● Assignment
Using the article on app development advice, answer the following briefly.
(a) Which apps will lose support when iOS 11 arrives?
(b) What did Moore want to stop using to fall asleep when he built White Noise?
(c) On which organization's Board of Directors does Todd Moore serve?

Developers also need to be on top of the latest hardware and software changes from Apple. "My strategy over the last 10 years has been to always support the latest devices and technologies," Moore said. Doing so leads to having your app featured in the App Store and keeps users happy.

Think about all those apps that won't be available when iOS 11 kills support for 32-bit apps: You're sure to be affected by a few, and that's sure to lead to frustration with the app's developers.

As for the actual app concept, Moore said, don't spend all your time trying to build a massive, groundbreaking product: Build a basic app that you would personally want to use. "Pick a simple idea first. If you can, make it solve a problem you yourself have."

He built White Noise, he said, because he wanted to stop using a fan to fall asleep. "I thought it was stupid to have a fan blasting on me during the winter, so I built an app."

Sure that White Noise was too niche for other users, Moore released it for free on the App Store. It shot straight to the top of the store, so Moore added other features that allowed him to make money off of it.

That said, Moore has advice for those seeing app development as a "get rich quick" scheme: It won't work. "Don't chase the money," he told me.

"Build something that people will love and you'll find the money there at some point."

Disclosure: Todd Moore is a member of the Developers Alliance Board of Directors. CBS Interactive employee Malene Sam is also a board member. TechRepublic is a CBS Interactive property.

● Exercise data
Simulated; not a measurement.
{"formula": "SiB3", "space_group": "Imma", "property": "Seebeck coefficient against doping and temperature", "of": {"carriers": "electrons"}, "method": {"name": "Boltzmann equation at a constant relaxation time, on r²SCAN's bands with spin–orbit coupling", "program": "The DFT code and BoltzTraP2 26.3.1", "known_error": "In our only tests with gaps over 1 eV in r²SCAN, on three oxides and TiCoSb, whose gaps reach 2.2 eV, it fell short of all 14 measured coefficients, typically by a third."}, "notes": ["BoltzTraP2 interpolated the bands from 226 k-points that symmetry leaves distinct, and misses further points near the edges by about 2 meV.", "Each mass is that of one parabolic band with as many electrons and the same conductivity or Seebeck coefficient.", "The values without an axis are for grains of all orientations side by side.", "While one sign of carrier conducts, the coefficient depends on how the relaxation time changes with energy, and not on its length. The second set of values has scattering in proportion to the density of states, which in doped crystals missed measurements by more, nearly always falling short, and sometimes had the wrong sign.", "The highest power factor is sought among the dopings of 10¹⁷ to 10²¹ per cm³ that give the coefficient the carriers' own sign, and leave the Fermi level within 0.5 eV of the gap.", "Doping only moves the Fermi level in the static crystal's bands, which is crude at 10²¹ per cm³. Phonon drag and polarons are left out, and whether the crystal can be so doped or so heated isn't calculated.", "The remaining notes are on the crystal's structure and ground state.", "The gap in r²SCAN is typically 20 to 30% too narrow, by our tests."], "values": {"net_doping_per_cm3": [1e+18, 1e+19, 1e+20, 1e+21], "seebeck_coefficient_microvolt_per_K": {"300 K": [-514, -319, -146, -35], "600 K": [-612, -414, -224, -65], "900 K": [-660, -462, -267, -88]}, "seebeck_coefficient_with_scattering_by_density_of_states_microvolt_per_K": {"300 K": [-440, -247, -87, -39], "600 K": [-553, -356, -176, -61], "900 K": [-618, -421, -232, -74]}, "seebeck_coefficient_by_axis_microvolt_per_K": {"a": {"300 K": [-531, -337, -169, -41], "600 K": [-637, -440, -248, -72], "900 K": [-681, -483, -287, -95]}, "b": {"300 K": [-503, -307, -131, -30], "600 K": [-592, -394, -204, -58], "900 K": [-641, -443, -249, -81]}, "c": {"300 K": [-529, -334, -162, -36], "600 K": [-630, -433, -241, -68], "900 K": [-675, -477, -280, -92]}}, "conductivity_over_relaxation_time_1e18_per_ohm_m_s": {"300 K": [0.047, 0.46, 4.2, 29], "600 K": [0.039, 0.38, 3.7, 29], "900 K": [0.035, 0.34, 3.4, 29]}, "conductivity_over_relaxation_time_by_axis_1e18_per_ohm_m_s": {"a": {"300 K": [0.024, 0.24, 2.4, 25], "600 K": [0.024, 0.24, 2.4, 25], "900 K": [0.024, 0.24, 2.4, 24]}, "b": {"300 K": [0.083, 0.82, 7.1, 35], "600 K": [0.061, 0.6, 5.5, 35], "900 K": [0.05, 0.49, 4.7, 34]}, "c": {"300 K": [0.032, 0.32, 3.1, 29], "600 K": [0.031, 0.31, 3.0, 29], "900 K": [0.03, 0.3, 2.9, 28]}}, "undoped_seebeck_coefficient_microvolt_per_K": {"900 K": -147}, "undoped_seebeck_coefficient_with_scattering_by_density_of_states_microvolt_per_K": {"900 K": -252}, "undoped_seebeck_coefficient_by_axis_microvolt_per_K": {"a": {"900 K": 308}, "b": {"900 K": -829}, "c": {"900 K": -31}}, "undoped_conductivity_over_relaxation_time_1e18_per_ohm_m_s": {"900 K": 0.00069}, "undoped_conductivity_over_relaxation_time_by_axis_1e18_per_ohm_m_s": {"a": {"900 K": 0.00078}, "b": {"900 K": 0.00063}, "c": {"900 K": 0.00065}}, "undoped_carriers_of_each_sign_per_cm3": {"900 K": 1.2e+16}, "fermi_level_above_the_conduction_band_bottom_eV": {"300 K": [-0.09, -0.03, 0.05, 0.25], "600 K": [-0.24, -0.12, 0.01, 0.25], "900 K": [-0.41, -0.23, -0.04, 0.24]}, "conductivity_mass_in_electron_masses": {"300 K": [0.61, 0.61, 0.67, 0.96], "600 K": [0.73, 0.73, 0.77, 0.96], "900 K": [0.82, 0.82, 0.84, 0.99]}, "seebeck_mass_in_electron_masses": {"300 K": [1.2, 1.2, 1.3, 1.2], "600 K": [1.2, 1.3, 1.3, 1.1], "900 K": [1.2, 1.2, 1.2, 1.0]}, "highest_power_factor_over_relaxation_time_1e10_W_per_m_K2_s": {"300 K": 9.0, "600 K": 21, "900 K": 31}, "doping_at_that_power_factor_per_cm3": {"300 K": 1e+20, "600 K": 2e+20, "900 K": 4e+20}, "seebeck_coefficient_at_that_power_factor_microvolt_per_K": {"300 K": -134, "600 K": -157, "900 K": -166}, "gap_of_these_bands_eV": 1.54}, "structure": {"cell": {"a": 8.364, "b": 12.555, "c": 6.205}, "sites": [["Si", "8h", 0, 0.1546, 0.0025], ["Si", "8i", 0.2315, 0.25, 0.5637], ["B", "8h", 0, 0.0691, 0.7287], ["B", "8h", 0, 0.0744, 0.2764], ["B", "16j", 0.1107, 0.1126, 0.5027], ["B", "16j", 0.1749, 0.0016, 0.3447]], "relaxed_in": "r²SCAN", "starting_structure": "a calculated one from the Materials Project"}, "ground_state": {"method": "r²SCAN", "program": "dft", "energy_above_hull_meV_per_atom": 0, "magnetic_order": "none"}, "notes_on_the_results": {"notes": ["The bands have a gap of 1.54 eV, against a gap of 1.54 eV without spin–orbit coupling.", "Within 0.3 eV of their bottom, the conduction bands have minima at a point near k = (0, 0.42, 0) (2 valleys). Here k is in the reciprocal axes of the conventional cell. Valleys with a barrier of under 15 meV between them count as one.", "The undoped values hang on the gap, and the coefficient above all on the assumption that electrons and holes have the same relaxation time. At 900 K they hold only for a perfect crystal, since a real one's defects can outnumber so few carriers. At 300 and 600 K the gap is too wide for the sums to give them."]}, "run_times": {"this_property": ["r²SCAN+SOC single point with band energies, 3 runs (32 atoms, 32 k-points): from 76 s (bands at 30 k-points) to 2.6 min (bands at 111 k-points) on 16 vCPUs (AMD EPYC), summing to 6.5 min.", "BoltzTraP2, band interpolation and Boltzmann transport (32 atoms, 13 bands, 226 irreducible k-points): 6 s on 4 vCPUs (AMD EPYC).", "BoltzTraP2, band interpolation and search for valleys (32 atoms, 13 bands, 226 irreducible k-points): 3 s on 4 vCPUs (AMD EPYC).", "Together these used 1.8 vCPU-hours."]}}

● Task answer
(a) 32-bit apps.
(b) A fan.
(c) The Developers Alliance Board of Directors.